Over breakfast yesterday (27th April) I was listening to morning radio shows, alternating between Radio-Canada and CBC, as I usually do. Both had items and interviews about the federal employee strike.
The strikers’ basic demands revolve around two things:
- working from home (I will not further discuss this here);
- ensuring the restrospective wage increase (which covers 2021 and 2022, I believe) compensates for high inflation of 2021 and 2022, i.e. the employees do not want their real incomes to decrease.
The overwhelming impression that came across the morning shows was that the federal government should limit wage increases to well below inflation: otherwise, employees in other industries may also have the temerity to ask for wage increases that compensate them for inflation.
This impression was not articulated by the radio-hosts, but by interviewees, by some commentators, and by the summaries of ministerial pronouncements.
False assumption : inflation is not being driven by wages
Underlying these interviews and commentaries is the assumption that current inflation is driven by wage increases.
This assumption is false. There is no evidence that wages are driving inflation: quite the contrary – costs have risen, and employees are struggling to maintain their living standards.
The question of whether federal employees are paid fairly is red herring that is often raised: the issue at stake is not absolute pay levels – it is whether inflation should be the pretext to reduce real incomes. This question is relevant to anyone who relies on a salary for a living.
Corporate profits are (partly) driving current inflation
Although inflation is a complex phenomenon, it is currently more plausible to argue that corporate profits and income increases for the super-rich are factors behind inflation.
Of course, corporate profits and increases in very high incomes are not inflation’s only drivers: supply bottlenecks, natural disasters, the war in Ukraine and labour shortages are also drivers of inflation, if only because they restrict supply, thereby pushing up prices.
Still, what strikes me is how much negative commentary there is about wage demands, about employees trying to maintain their standard of living.

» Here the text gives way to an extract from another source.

compound; case; theory; remark; result
Si(111) capped by a monolayer of H, one on each topmost Si; etch step (*Si)3SiH + HF(g) + H2O(g) → (*Si)3SiF + H2(g) + H2O(g) (HF replacing H, with H2O as the proton's relay), 1.15 nm² slab cell; transition-state theory on HSE06-D3(BJ)//r2SCAN+rVV10; r2SCAN+rVV10 missed its lab check on barriers; "log10 of the rate constant (s⁻¹) from the adsorbed state at 25 °C -10.1; log10 of the rate constant (s⁻¹) from the adsorbed state at 250 °C -1.3; log10 of the rate constant (s⁻¹) from the adsorbed state at 600 °C 3.2"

Corporate profits, though remarked upon, do not attract much ire on morning talk shows! Wage increases are seen as a drag on the economy, says the Bank of Canada, whereas profit increases are often seen as a good sign.

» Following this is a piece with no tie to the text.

{"compound": "tetragonal InAl2", "space_group": "No. 139", "method": "PBEsol", "theoretical density [g/cm³]": 4.811, "average distance from each atom to its closest neighbor [Å]": 2.881, "a [Å]": 2.992, "length of lattice vector c [Å]": 13.02, "average Al-site bond length (12 nearest neighbors) [Å]": 2.985}
{"compound": "rhombohedral Al4B3As7", "space_group": "No. 160", "method": "r2SCAN", "average volume per atom [A^3/atom]": 19.0}
{"compound": "tetragonal W2CoB2", "space_group": "No. 127", "method": "r2SCAN", "average DOS within approximately ±0.2 eV of the Fermi level [states/eV per atom]": 0.625}
{"compound": "ZrHf2N", "space_group": "P4/nmm", "method": "PBEsol", "average DOS within approximately ±0.2 eV of the Fermi level [states/eV per atom]": 0.705, "G_Hill [GPa]": 82.61, "E_VRH [GPa]": 209.0, "elastic stiffness c11 [GPa]": 267.2, "elastic stiffness c12 [GPa]": 103.3, "elastic stiffness c13 [GPa]": 100.4}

This smacks of double standards, especially when the government is called upon to limit wage increases but stands aside when profits skyrocket.
Long-term shift of GDP away from employees towards profits
This double standard has been long in the making.
Since the early 1970s there has been a persistent shift of GDP – i.e. of the value created by the economy – away from wages and towards corporate profits (see Figure 1).
This is well documented, both by Piketty in his book ‘Capital in the 21st century’, and also by multiple reports, both academic, such as “What explains the Rising Profit Share in Canada?” and from consulting firms, such as McKinsey (“A new look at the declining labor share of income in the United States”).
It is not only hardcore socialists who recognize this trend!
Why should urban planners care?
There is concern amongst urban planners that inequality is growing, and that this has an impact on cities in a multitude of ways.
Likewise, the financialisation of housing is decried, as a basic capability (i.e. decent housing) is increasingly treated as an asset, subject to the whims of portfolio managers or wealthy individuals.
Even though it is easy to portray federal workers as a rather privileged group – they are not the lowest paid by a long shot! – they are fighting for something that has an impact on us all, viz. maintaining (not increasing) real income levels and, by extension, attempting to maintain the share of GDP that goes to employees (as opposed to corporate profit).
Is it unreasonable to maintain real incomes?
Ensuring that incomes keep up with inflation should be a basic and uncontroversial demand. However the media – at least the interviews I heard over breakfast – suggest this is unreasonable.
I disagree. What is unreasonable is to think that profit-driven inflation can somehow be resolved by pushing wages down. The only effect of pushing wages down is to further increase the share of GDP that goes to corporate profits.
Of course, federal employees are not in the private sector: however, they are an example to other employers and employees. Their pay and conditions set the tone for the rest of the economy.
Indirectly, therefore, the strike is about whether the continued erosion of earned incomes is acceptable in Canada.
For planners – particularly those concerned about inequality and its effect upon cities – this is an important question.